Monday, Oct. 27, 1986
Lives of Spirit and Dedication
By RICHARD ZOGLIN.
Shortly after his liberation from a Nazi concentration camp in 1945, a gaunt and grieving survivor made what now seems an uncharacteristic vow. He promised that he would not speak for at least ten years of the horrors he had witnessed. The silence was kept, but when the words finally emerged, they came in a torrent. Novels, essays, speeches and lectures all spoke tirelessly of the need to rescue the Holocaust from the silence of history. Last week Elie Wiesel's words of witness were honored with the Nobel Prize for Peace, which carries with it an award of $287,769.78. From Oslo, the Nobel Committee praised him as "one of the most important spiritual leaders and guides in an age when violence, repression and racism continue to characterize the world. Wiesel is a messenger to mankind: his message is one of peace, atonement and human dignity."
The messenger was awakened with notification of the award by a telephone call at 5 a.m. in the Manhattan apartment where he lives with his wife and 14- year-old son. It was the morning after Yom Kippur, the Jewish high holiday, and Wiesel, 58, lapsed into memories of his childhood in the Rumanian town of Sighet. "I was still in the mood of Neilah, the final moments of the Yom - Kippur service," he recalled. "I saw myself as a child in Sighet, behind my father and next to my grandfather, praying with fervor." The reverie was soon interrupted by the clamor of journalists and international well-wishers. "This honor is not mine alone," Wiesel announced at a press conference later that day. "It belongs to all the survivors who have tried to do something with their pain, with their memory, with their silence, with their life."

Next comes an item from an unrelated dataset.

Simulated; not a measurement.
{"formula": "Hf2ZrMn", "space_group": "P4/mmm", "property": "orbital make-up of the electronic states", "method": {"name": "r²SCAN, with Löwdin's projections of the states", "program": "our DFT code", "known_error": "In our tests on 61 crystals, our DFT code and VASP agreed within 0.05 eV on a centre and 1 point on a share nine times in ten, but another choice of orbitals often changes a share by 10 to 60% of itself, and typically moves a centre by 0.1 eV, or by 0.3 for an early metal's d and 0.7 for a metal's p."}, "notes": ["Our DFT code projects the states on free atoms' orbitals, made orthogonal by Löwdin's method, and our own script averages over energy, so counts and shares are approximate.", "A shell's centre is the mean energy of the middle 80% of its filled states, over all its element's atoms, and its marks are the means around their 10% and 90% points. Its count includes its share of the bonds, so a formally empty shell has one too.", "Energies are from the Fermi level, and states are counted down to −12 eV, or −17 for Hf 5d and Zr 4d. A shell may have gaps between its marks, so its centre is a mean and needn't be a level. Weight in a distant band can pull a mark far out, and the centre too.", "Densities of states are of both spins, and are converged to about 5%, except beside narrow peaks and in dips. Those at the Fermi level are averaged over about 0.1 eV, so beside a steep edge they take in its tail.", "The rest of the states lies in shells that aren't named, such as most elements' outer s, or in no orbital, as between the atoms. Most metals' empty p shells aren't projected on, so their neighbours' counts and shares take in part of that weight.", "These states are calculated without spin–orbit coupling, which would split Hf 5d.", "The remaining notes are on the crystal's structure and ground state.", "r²SCAN can give a metal moments that are too large, or that the real one lacks, and can choose the wrong order."], "values": {"filled_shells": {"Hf 5d": {"electrons_per_atom": 3.1, "centre_eV": -1.61, "lower_mark_eV": -3.5, "upper_mark_eV": -0.3}, "Zr 4d": {"electrons_per_atom": 3.1, "centre_eV": -1.4, "lower_mark_eV": -3.0, "upper_mark_eV": -0.3}, "Mn 3d": {"electrons_per_atom": 5.6, "centre_eV": -2.65, "lower_mark_eV": -3.7, "upper_mark_eV": -0.8}}, "states_at_the_fermi_level_per_eV_per_atom": 0.97, "mean_states_per_eV_per_atom_in_ranges_from_the_fermi_level": {"−1.5 to 0 eV": 1.08, "−0.3 to 0 eV": 1.03, "0 to 0.3 eV": 0.87, "0 to 1.5 eV": 1.08}, "shares_at_the_fermi_level_percent": {"Hf 5d": 47, "Zr 4d": 21, "Mn 3d": 15, "the rest": 18}, "states_at_the_fermi_level_per_eV_per_atom_of_its_element": {"Hf 5d": 0.9, "Zr 4d": 0.81, "Mn 3d": 0.57}}, "structure": {"cell": {"a": 3.154, "c": 8.271}, "sites": [["Hf", "2g", 0, 0, 0.2745], ["Zr", "1c", 0.5, 0.5, 0], ["Mn", "1d", 0.5, 0.5, 0.5]], "relaxed_in": "r²SCAN", "starting_structure": "a calculated one from the Alexandria database"}, "ground_state": {"method": "r²SCAN", "program": "our DFT code", "energy_above_hull_meV_per_atom": 102, "magnetic_order": "antiferromagnetic"}, "notes_on_the_results": {"notes": ["Within 1.5 eV of the Fermi level the density of states, per eV and atom and averaged over about 0.1 eV, is highest (1.51) at −0.60 eV. Within 1.5 eV of the Fermi level it is lowest (0.67) at −1.30 eV."]}, "run_times": {"this_property": ["Our DFT code, r²SCAN single point with density of states (8 atoms, 363 k-points, 1,764-point k-mesh for the density of states, spin-polarised): 28 s on 16 vCPUs (AMD EPYC)."]}}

Born in a remote town in the Carpathian Mountains, Wiesel grew up with a grounding in both the Torah and humanist literature. But his faith was shaken in the spring of 1944, when the Nazis arrived and deported the Jewish population. Wiesel spent time in Auschwitz, where his mother and youngest sister were killed, and later in Buchenwald, where his father died. "The child that I was," he later wrote, "had been consumed in the flames. There remained only a shape that looked like me. A dark flame had entered into my soul and devoured it."
After the war Wiesel settled in France, where he studied philosophy at the Sorbonne, worked as a journalist and came under the influence of Albert Camus and Francois Mauriac. His first novel, Night (1958), was an indelible account of the Nazi atrocities as seen through the eyes of a teenage boy. The hell inside the death camps is described in austere, intense prose that became the author's emblem: "Never shall I forget that night, the first night in camp, which has turned my life into one long night . . . Never shall I forget that smoke. Never shall I forget the little faces of the children, whose bodies I saw turned into wreaths of smoke beneath a silent blue sky."
Night was followed by several other fictionalized treatments of the Holocaust -- a term Wiesel brought into currency but which he believes has since been "trivialized and vulgarized." Moving to the U.S. in 1957, he became a hypnotic, increasingly popular lecturer and professor, first at the City College of New York and later at Boston University.
Wiesel's 30 books have ranged from biblical studies to an examination of the plight of Soviet Jews. Indeed, last week he exhorted Soviet Leader Mikhail Gorbachev to allow five Soviet Jews, as well as Dissident Physicist Andrei Sakharov, to emigrate, and this week he is traveling to Moscow to help organize a conference on non-Jewish victims of Nazism. Wiesel has also worked to help Cambodian refugees, the Miskito Indians in Nicaragua and starving children in Africa.
( His most dramatic appeal came in April 1985, on the eve of President Reagan's controversial trip to the Bitburg military cemetery in West Germany, where members of Hitler's SS are buried. At a ceremony to receive the Congressional Gold Medal of Achievement, Wiesel, standing on the same podium as the President, implored him to call off the visit. "That place, Mr. President, is not your place," he said. "Your place is with the victims of the SS." Reagan went to Bitburg despite the protests, but Wiesel's plea had a lasting resonance.
Wiesel has been a Nobel contender for several years, for both the peace and literature prizes. (In a departure from custom, the Nobel Committee cited Bob Geldof, organizer of Live Aid and other fund-raising rock concerts, as runner- up for this year's peace prize.) Wiesel regards his award with an amalgam of gratitude and caution. "I don't think that prizes validate work," he says. "They give stature, texture, the possibility to reach more people. There's a mystique about the Nobel. It gives you a better loudspeaker."
That loudspeaker will amplify his thoughts on a range of issues, including the nuclear arms race. Reagan and Gorbachev ought to meet for a summit in Hiroshima, he suggests: "That would be a poetic way of dealing with politics." Uppermost, however, is Wiesel's role as a witness to the century's central catastrophe. "I'm afraid that the horror of that period is so dark, people are incapable of understanding, incapable of listening," he says. The Nobel Prize is a sign, perhaps, that people are at least trying to comprehend.